At 4pm Origami, which is Adam Simmons on alto sax and bass clarinet, Howard Cairns on double bass and concertina, and Hugh Harvey on drums, will be definitely worth a visit (if only to see what colour socks Adam is wearing).

But I reckon there is only one option at 5pm, and that’s the finals of the National Jazz Awards in WPAC Theatre — a chance to hear the three finalists do battle with their saxophones. Gerry Koster will be in conversation with one of the festival musicians while the judges deliberate — worth staying to hear.

Time for some sustenance, then Andrea Keller presents Transients I with Sam Anning on double bass and Julien Wilson on bass clarinet and tenor sax at 8pm in WPAC Hall.

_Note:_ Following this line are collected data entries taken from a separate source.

Properties predicted by machine learning for possibly hypothetical materials (not first-principles results).

ML-r2SCAN run on NpAl6Si8Ir2Rh3 (space group P1) finished: ω_p,min = 1.21 eV
ML-r2SCAN run on BrPd6Ir (space group P4/mmm) finished: ω_p,min = 2.76 eV
ML-r2SCAN run on YBiInO6 (space group P-31c) finished: ω_p,min = 1.12 eV
ML-r2SCAN run on Er2Cr2C3 (space group C2/m) finished: ω_p,min = 1.46 eV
ML estimates for possibly hypothetical materials:

compound, space group, functional, remark, result
a-(SiO2)0.895(P2O5)0.055(B2O3)0.05, -, ML-r²SCAN+rVV10, a learned potential made the glass, density 2.2 g/cm³
a-(HfO2)0.645(WO3)0.28(Al2O3)0.075, -, ML-r²SCAN with HSE06's shift, a learned potential made the glass; this method failed a lab check, estimated Tauc gap 4.2 eV
TiAl(101) on YPO4(100), -, ML-r²SCAN+rVV10 with HSE06 band edges, -, electron barrier 3.1 eV
TmAl6Te(2 1 2) surface, P-1, ML-r²SCAN, -, work function 4.0 eV
amorphous Hf87Ba8La5 oxide, -, ML-r²SCAN with HSE06's shift, a learned potential made the glass; this method failed a lab check, estimated Tauc gap 5.5 eV
Sc in Cu at 900 K, -, ML-r²SCAN, -, free energy of segregation to grain boundaries -0.8 eV
2L-AlGeTe3, -, ML-r²SCAN+rVV10, this method failed a lab check, work of separation 0.25 J/m²
TaNb6Mo, Cmmm, ML-r²SCAN, -, bulk modulus 188 GPa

ML estimates (not first-principles results).

ML-hybrid DFT (HSE06) run on Se₂O₅ (space group P2₁2₁2) finished: predicted energy band gap = 4.4 eV
ML-hybrid DFT (HSE06) run on Na₄MoOsBr₈Cl₄ (space group P2₁3) finished: predicted energy band gap = 1.4 eV
ML-hybrid DFT (HSE06) run on AgTe₂Se₂ (space group C2/c) finished: predicted energy band gap = 0.0 eV
ML-hybrid DFT (HSE06) run on ZnAl₂SiN₄ (space group I4̄2m) finished: predicted energy band gap = 4.6 eV
ML-GW (G₀W₀@r2SCAN) run on TlS₃ (space group P2₁/m) finished: predicted energy band gap = 1.3 eV
ML-hybrid DFT (HSE06) run on Tl₂ScGaBr₆ (space group R3̄) finished: predicted energy band gap = 3.1 eV
ML-hybrid DFT (HSE06) run on NbSBr (space group F4̄3m) finished: predicted energy band gap = 1.1 eV
ML-hybrid DFT (HSE06) run on Cs₈Li₂Cr₂Bi₃Mo₃O₂₆ (space group P1) finished: predicted energy band gap = 2.1 eV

Estimates, from a fitted model

ML-estimated band gap energy [eV]:
Pb0.2Fe1.8SiS4 | 1.2
InAgSO | 1.8
Cd0.5Hg0.5Al2S4 | 3.3
RuS1.425Se0.475 | 1.3
Li2OsO3 | 0.08
Pb0.81Cd0.19I2 | 2.5
HoCsO3 | 4.1
Mo0.82W0.18S0.76Se1.24 | 1.7
YAg3Se3 | 1.1
CuSe3 | 1.1
Ga2Ag2GeS6 | 2.7
Li5BHgPt2O9 | 2.1
Mo0.8Ge0.2S2 | 1.3
Ga0.1In0.9N | 1.1
cesium calcium iodide | 5.2
Ba3La7Y3S18 | 2.3
CuIn0.55Al0.45Se2 | 1.6
Eu4AgGaSe6 | 1.7
Gd2Cs3Ga3Te3S6 | 2.6
Ba0.16TaZn1.84N3 | 2.4
Co2EuO12P3 | 2.2
Cu3C8N8 | 3.3
Rb2LiGaF2.4Cl3.6 | 6.6
I-4 NaAlSiSe4 | 3.4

# Surrogate-model predictions for real and hypothetical materials

Crystal; Symmetry; Case; Functional; Remark; Result
orthorhombic CsSeH; Pnma; missing H atom, under the most favorable growth conditions for the defect; ML-r²SCAN with HSE06 band edges; further charges may be stable; formation energy with Fermi level in mid gap 0.69 eV
Sr3Sc2O6; I4/mmm; interstitial H, in the growth that favours it most; ML-r²SCAN with HSE06 band edges; further charges may be stable; formation energy with Fermi level in mid gap 0.71 eV
monoclinic InGa2N3; Cc; substitutional Zn on the Ga site; an ML model of the study of a defect (r²SCAN+rVV10, against HSE06's band edges); further charges may be stable; defect's formation energy in mid-gap, under the growth that favours it 1.56 eV
ScTiSbO6; P21; Zr on Sc's site, in the growth that favours it most; ML-r²SCAN+rVV10 with HSE06 band edges; further charges may be stable; formation energy with Fermi level in mid gap -0.67 eV
Li5AlO4; Pbca; Mg on Al's site, in the growth that favours it most; ML-r²SCAN with HSE06 band edges; further charges may be stable; formation energy with Fermi level in mid gap 0.23 eV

In WPAC Theatre at 8.30pm jazz vocalist and composer Chris McNulty — returning from 28 years in New York City and in 2013 winner of an Australian Bell Award for Best Vocal Jazz Album for The Song That Sings You Here — will preside over a chamber ensemble and jazz quintet for Eternal.

McNulty will be a huge drawcard, but I may slip out into WPAC Hall at 9pm to hear a bunch of other women — Sandy Evans, Angela Davis, Andrea Keller, Zoe Hauptmann and Sonja Horbelt — performing as the Melbourne Women’s International Jazz Festival Quintet.

From 10.30pm the undoubtedly crowded WPAC Theatre will hear Australia’s best-known jazz musician, consummate entertainer James Morrison along with sons William (guitar) and Harry (bass), plus Patrick Danao on drums.

In the Pinsent Hotel, Dixie Jack should still be firing until almost midnight, followed by the traditional jam session into the wee hours.

Will I still be firing? Hope so. You never know what might happen at a late-night jam session.